Having heard the question of where the ensemble is welcomed the best, the director and choreographer glance at each other and say in unison: We are well welcomed everywhere. When we first went to Finland and Estonia, we wondered how the northern audience would take our art, says Marina Kuklina. There were also doubts before our trip to Italy; and we were told that Chinese audience was a complex one and people did not react as the play progressed. But all doubts were cleared away at concerts - we were received very well. While in Lebanon, we performed amid ancient statues, and more than three thousand people watched the concert in unbreathing astonishment."

Photo credit: Anastasia Tasheva

The Slavic code has become the undoubted success of the Gzhel in recent years. Made up of dances of various Slavic nations (Russian, Serbian, Polish, Bulgarian and others), the performance has been staged by the rules of dramatic genre - with a storyline and characters. The Slavic code was enthusiastically welcomed in all countries where it was performed. They said in Bulgaria that the Gzhel dances Bulgarian dances better than local ensembles, said Valentina Slykhanova. Our program "Dances of the Worlds Peoples is also loved around the world. For example, we go to Greece; there we open the second part of the concert with Sirtaki. You should have seen how the audience was grateful to us for it, what ovations were heard.

The Gzhels programs are born at the interface of art and ethnography collected in deep countryside of Russia and other Slavic countries. Shows and performances of the dance theater embody the spirit, rituals and characteristics of different nations. However, as the theater management told the Russkiy Mir, the academic dance theater also includes (and improves) Kalinka-Malinka and other simple Russian songs and dances in its permanent repertoire. Because they heat up the largest concert halls around the world. How will we manage without Kalinka? We are constantly asked to perform it abroad, says Marina Kuklina.

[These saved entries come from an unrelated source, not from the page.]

Simulation summary

Ba2 Hf1 O6 Zr1 (space group P4/mmm), (001) biaxial strain, ε = -1.6% / DD-RSH-CAM / calculated smallest direct gap: 5.982 eV
Pb1 Se1 Sn1 Te1 (space group Pmn2_1) / r2SCAN+rVV10 / lowest optical phonon at the zone centre (negative if imaginary): 21.80 cm⁻¹
Ba1 Nb1 O6 Ta1 (space group Cm) / r2SCAN / mean electron mass: 1.32 electron masses
Fe2NiGa inverse Heusler alloy / HSE06 / density of states within about 0.2 eV of the Fermi level: 0.574 states/eV per atom / spin polarisation near the Fermi level: -55.37 % / largest spin moment on one atom: 3.157 μB
Ag2 Pd1 Y3 (space group P4/mmm) / r2SCAN / volume: 23 Å³ per atom
Ca2 Ga2 Sr1 Zn2 (space group R-3m) / HSE06 / calculated band gap: 0.0 eV
Ag1 Au1 In1 Ni1 (space group F222) / HSE06 / volume: 16 Å³ per atom
Lu1 S4 Sb1 (space group C2/c) / PBEsol (remark: doubtful: it relaxed to a cell whose proportions differ from the given one's by over 8%) / elastic Debye temperature: 232.4 K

Compound  Case  Theory  Angle between the adjacent O–O and O–Si bonds [degrees]
low quartz (silicon dioxide)  V_Si-F_O associate, charge 0, C1 symmetry, atom: the defect's O, with 1 O and 1 Si as neighbours  r2SCAN  106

Calculated properties

Within DFT (r2SCAN), calcium metatantalate (No. 225) is found to have an energy above hull of 119 meV/atom, a cohesive energy of 7.07 eV/atom, a density of 6.80 g/cm³ and a formation energy with spin-orbit coupling of -3.169 eV/atom.
Hf1 La1 Pd2 (No. 123) was studied in DFT (r2SCAN), where its width of hyperbolic range equals 0.00 eV and its mean interband ε2 from 800 to 2500 nm equals 28.
Within DFT (r2SCAN), EuC2 (I4/mmm) is found to have a log moment slope with log volume of 0.08 and a hydrostatic bulk modulus of 56.3 GPa.
Mn2 Ni7 Y3 (No. 166) was studied in DFT (r2SCAN) (remark: metallic, and in good metals electrons carry most of the heat), where its bulk over shear modulus equals 2.23, its longitudinal sound speed equals 5.24 km/s, its transverse sound speed equals 2.77 km/s, its mean sound speed equals 3.10 km/s, its Debye temperature equals 375 K and its minimum lattice thermal conductivity equals 0.99 W/(m K).
Within r2SCAN+rVV10, Sn1 Sr4 Te5 (No. 139) is found to have an elastic constant (C11) of 68.9 GPa, an elastic constant (C12) of 36.2 GPa, an elastic constant (C13) of 9.9 GPa, an elastic constant (C33) of 93.1 GPa, an elastic constant (C44) of 14.3 GPa and an elastic constant (C66) of 43.0 GPa.
Within r2SCAN+rVV10, As1 Br3 Ca1 Eu2 (No. 123) is found to have a mean Bader charge (Ca) of 1.50 e, a mean Bader charge (Eu) of 1.44 e, a mean Bader charge (As) of -1.92 e and a mean Bader charge (Br) of -0.82 e.
C₃₀H₄₆ (No. 2) was studied in r2SCAN+rVV10, where its elastic constant (C44) equals 8.9 GPa, its elastic constant (C55) equals 7.4 GPa, its elastic constant (C66) equals 3.5 GPa, its elastic constant (C14) equals -2.0 GPa, its elastic constant (C15) equals -0.7 GPa and its elastic constant (C16) equals 0.3 GPa.
Within DFT (r2SCAN), Al1 Er2 (No. 62) is found to have a mean Bader charge (Er) of 1.02 e and a mean Bader charge (Al) of -2.04 e.
15R-zinc sulphide (No. 160) was studied in r2SCAN with spin–orbit coupling, where its r2SCAN gap with the coupling equals 2.74 eV. When ZnS (zincblende, F-43m) is measured, the band gap is 3.66 eV (300 K, direct).
Cl3 Ge1 Tl1 (No. 11) was studied in r2SCAN+rVV10, where its volume equals 27.9 Å³/atom.
Within DFT (r2SCAN), Co2ZnAl (P4/mmm) is found to have a reflectance (450 nm) of 49 %, a reflectance (550 nm) of 48 %, a reflectance (633 nm) of 56 % and a reflectance (650 nm) of 58 %.
Ba3 In9 Pt2 (No. 71) was studied in DFT (r2SCAN), where its resistivity times mean free path along worst axis equals 40.7 ×10⁻¹⁶ Ω m².
Within DFT (r2SCAN), Cu2Au3Al2 (Immm) is found to have a formation energy of -0.19 eV/atom.
C₈H₈Br₂F₂ (No. 14) was studied in r2SCAN+rVV10, where its bulk over shear modulus equals 2.31, its longitudinal sound speed equals 2.76 km/s, its transverse sound speed equals 1.45 km/s, its mean sound speed equals 1.62 km/s, its Debye temperature equals 218 K and its minimum lattice thermal conductivity equals 0.65 W/(m K).
Within r2SCAN+rVV10, C14H13N5O5S (P-1) is found to have a formation energy of -0.29 eV/atom.
Cs2SnGe3O9 (P63/m) was studied in DFT (r2SCAN), where its mean electron effective mass equals 0.39 m_e.
C₁₀H₁₈Cu₂N₄O₁₀ (No. 2) was studied in r2SCAN+rVV10, where its computed least direct gap equals 2.21 eV.
Bi1 F6 O2 (No. 2) was studied in r2SCAN+rVV10, where its nearest neighbours (O–O) equals 1.14 Å and its nearest neighbours (Bi–F) equals 1.98 Å.
Within r2SCAN+U shifted to the HSE06 gap, F6 Mg1 O2 V2 (No. 5) is found to have a refractive index at 589 nm (at 36° from a) of 1.57, a refractive index at 589 nm (at 18° from c) of 1.88 and a refractive index at 589 nm (along b) of 1.94.
Ir1 Rh1 V6 (No. 200) was studied in DFT (r2SCAN), where its interband ε2 (3 eV) equals 18 and its interband ε2 (5 eV) equals 9.9.
Within r2SCAN+rVV10, Rb2NaNpCl6 (P21/c) is found to have a sizes of spin moments (with spin-orbit coupling, Np) of 3.55 μB and a net spin moment (with spin-orbit coupling) of 3.88 μB per formula unit.
Within r2SCAN+U, NpBrCl2 (Cc) is found to have a mean Bader charge (Np) of 2.09 e, a mean Bader charge (Br) of -0.66 e and a mean Bader charge (Cl) of -0.71 e.
LaVO₂(IO₃)₄·H₂O (No. 4) was studied in DFT (r2SCAN), where its electrons per atom (filled shells, La 5d) equals 1.1, its band centre from the valence band top (filled shells, La 5d) equals -3.06 eV, its electrons per atom (filled shells, La 4f) equals 0.2, its band centre from the valence band top (filled shells, La 4f) equals -1.85 eV, its electrons per atom (filled shells, V 3d) equals 2.9 and its band centre from the valence band top (filled shells, V 3d) equals -2.77 eV.
Ge3 Ru1 Y3 (No. 12) was studied in DFT (r2SCAN), where its field gradient Vzz (Ru) equals -4.20 ×10²¹ V/m², its field gradient's asymmetry (Ru) equals 0.70, its quadrupole coupling size (Ru) equals 46.7 MHz and its highest NQR line (Ru) equals 13.0 MHz.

Au$_4$AgSn (Cmmm) | r2SCAN meta-GGA | density 15.12 g/cm³ | mean distance to the nearest neighbour 2.899 Å | lattice constant a 5.046 Å | lattice constant b 8.835 Å | lattice constant c 4.999 Å | mean distance from the Sn site to its 14 nearest neighbours 3.100 Å
RuNi$_3$Pt$_2$ (P3m1) | GGA-PBEsol | density 14.52 g/cm³ | mean distance to the nearest neighbour 2.510 Å | lattice constant a 2.647 Å | lattice constant c 12.58 Å | mean distance from the Pt site to its 12 nearest neighbours 2.707 Å
ZnMgSe$_2$ (P1) | HSE06 hybrid DFT | density 4.162 g/cm³ | mean distance to the nearest neighbour 2.494 Å | lattice constant a 7.879 Å | lattice constant b 7.888 Å | lattice constant c 8.240 Å
Ni$_2$PdAl (P4/mmm) | GGA-PBEsol | density 8.624 g/cm³ | mean distance to the nearest neighbour 2.557 Å | lattice constant a 3.616 Å | lattice constant c 3.694 Å | mean distance from the Ni site to its 12 nearest neighbours 2.575 Å
Zr$_3$W (Immm) | r2SCAN meta-GGA | density 8.983 g/cm³ | mean distance to the nearest neighbour 2.837 Å | lattice constant a 3.433 Å | lattice constant b 4.929 Å | lattice constant c 9.996 Å | mean distance from the Zr site to its 14 nearest neighbours 3.236 Å
Sc$_4$Ag$_4$Te$_7$Se (R3m) | GGA-PBEsol | density 6.475 g/cm³ | mean distance to the nearest neighbour 2.832 Å | lattice constant a 8.125 Å | lattice constant c 21.31 Å | mean distance from the Ag site to its 6 nearest neighbours 3.011 Å
Ca$_4$Cu$_8$PbGeAs$_6$ (I-42m) | r2SCAN meta-GGA | density 6.399 g/cm³ | mean distance to the nearest neighbour 2.581 Å | lattice constant a 5.895 Å | lattice constant c 20.88 Å | mean distance from the Pb site to its 4 nearest neighbours 2.691 Å
TaCoCu$_2$Al$_4$ (P4/mmm) | GGA-PBEsol | density 7.273 g/cm³ | mean distance to the nearest neighbour 2.593 Å | lattice constant a 4.026 Å | lattice constant c 6.688 Å | mean distance from the Cu site to its 12 nearest neighbours 2.661 Å
Sn$_3$S (P6$_3$22) | GGA-PBEsol | density 6.070 g/cm³ | mean distance to the nearest neighbour 2.843 Å | lattice constant a 7.087 Å | lattice constant c 4.883 Å | mean distance from the Sn site to its 2 nearest neighbours 2.843 Å
Cu4Sn2SeSTe4 (Cm) | r2SCAN meta-GGA | density 5.868 g/cm³ | mean distance to the nearest neighbour 2.455 Å | lattice constant a 7.217 Å | lattice constant b 12.66 Å | lattice constant c 7.215 Å | β of the conventional cell 107.2 °
Ba2I3Br (P-3m1) | HSE06 hybrid DFT | density 4.994 g/cm³ | mean distance to the nearest neighbour 3.587 Å | lattice constant a 5.904 Å | lattice constant c 8.099 Å | mean distance from the I site to its first shell of neighbours 3.830 Å
HfTaFe$_4$ (P-3m1) | r2SCAN meta-GGA | density 11.51 g/cm³ | mean distance to the nearest neighbour 2.575 Å | lattice constant a 4.915 Å | lattice constant c 8.036 Å | mean distance from the Ta site to its 16 nearest neighbours 2.898 Å
MoTe2F (R-3m) | GGA-PBEsol | density 6.914 g/cm³ | mean distance to the nearest neighbour 2.443 Å | lattice constant a 3.509 Å | lattice constant c 25.01 Å | mean distance from the Mo site to its 6 nearest neighbours 2.723 Å
Sr$_3$Ag$_2$Zn$_2$As$_4$ (P-3m1) | r2SCAN meta-GGA | density 5.707 g/cm³ | mean distance to the nearest neighbour 2.739 Å | lattice constant a 4.426 Å | lattice constant c 15.59 Å | mean distance from the As site to its first shell of neighbours 2.593 Å
As$_2$S$_2$Se (R-3m) | r2SCAN+D3(BJ) | density 4.612 g/cm³ | mean distance to the nearest neighbour 2.550 Å | lattice constant a 3.656 Å | lattice constant c 27.33 Å | mean distance from the As site to its 3 nearest neighbours 2.496 Å
Dy$_3$Ag$_3$Si$_2$Ge (P-62m) | GGA-PBEsol | density 8.818 g/cm³ | mean distance to the nearest neighbour 2.756 Å | lattice constant a 6.970 Å | lattice constant c 4.207 Å | mean distance from the Dy site to its 15 nearest neighbours 3.245 Å
Cd$_2$Pb$_3$S$_3$Se$_2$ (R-3m) | r2SCAN meta-GGA | density 7.289 g/cm³ | mean distance to the nearest neighbour 2.875 Å | lattice constant a 4.138 Å | lattice constant c 50.72 Å | mean distance from the Cd site to its 6 nearest neighbours 2.824 Å
TaVCo$_6$ (Pmm2) | r2SCAN meta-GGA (remark: doubtful) | density 10.41 g/cm³ | mean distance to the nearest neighbour 2.421 Å | lattice constant a 4.139 Å | lattice constant b 4.966 Å | lattice constant c 4.541 Å | mean distance from the V site to its 12 nearest neighbours 2.550 Å
Li$_7$Cu (C2/m) | r2SCAN meta-GGA | density 1.277 g/cm³ | mean distance to the nearest neighbour 2.750 Å | lattice constant b 2.974 Å | lattice constant c 10.05 Å | β of the conventional cell 104.5 ° | shortest distance from Cu to another atom 2.586 Å
LaAlGeN$_2$O$_2$ (P3m1) | GGA-PBEsol | density 4.913 g/cm³ | mean distance to the nearest neighbour 1.893 Å | lattice constant a 3.629 Å | lattice constant c 8.844 Å | mean distance from the Al site to its 7 nearest neighbours 2.204 Å
SnS (P4/nmm), Cmce symmetry prior to optimization | rev-vdW-DF2 | density 4.938 g/cm³ | mean distance to the nearest neighbour 2.749 Å | lattice constant a 4.905 Å | lattice constant c 4.215 Å | shortest distance from Sn to another atom 2.749 Å; vs expt.: SnS (orthorhombic, Pnma): density 5.22 g/cm³ (298 K)
AuAlSiSe$_4$ (I-4) | HSE06 hybrid DFT | density 5.542 g/cm³ | mean distance to the nearest neighbour 2.356 Å | lattice constant a 5.699 Å | lattice constant c 10.48 Å | mean distance from the Au site to its 4 nearest neighbours 2.618 Å
Cr3AlN2 (P63/mmc) | r2SCAN meta-GGA | density 5.408 g/cm³ | mean distance to the nearest neighbour 2.127 Å | lattice constant a 2.899 Å | lattice constant c 17.80 Å | mean distance from the Cr site to its first shell of neighbours 2.042 Å
PbSn$_5$S$_6$ (C2/m) | r2SCAN meta-GGA | density 5.522 g/cm³ | mean distance to the nearest neighbour 2.864 Å | lattice constant a 7.162 Å | lattice constant b 12.37 Å | lattice constant c 7.147 Å | β of the conventional cell 109.4 °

Valentina Slykhanova adds that the Gzhels programs bring traditional image of a Russian woman to Russian deep countryside and abroad. Now there is a different aesthetics in many theaters and on the stage, but our audience does not accept it, says the choreographer.

The Road House for the Victory Day

According to the theater director, the Gzhels repertoire includes more than fifty choreographic productions. We maintain our golden collection created by Vladimir Zakharov, but at the same time we do our best to be up to date, she told the Russkiy Mir. New programs and performances are released. Now we are preparing a performance based on "The Road House, the work by Valery Gavrilin, a composer.

Photo credit: Anastasia Tasheva

The ballet dedicated to the 75th anniversary of the Victory will be premiered in April 2020. During its tour around Russian cities, the Gzhel showed fragments of the performance with stories about families destroyed by the war. It shows the war as materialized evil there are characters dressed in black, they appear on the stage destroying everything on their way. Large-scale bloody battles expressed in dance look epic and touch hearts and souls. There is a good chance that the grand stage production, embodying an impressive range of events and touching humaneness, will be shown to a foreign audience.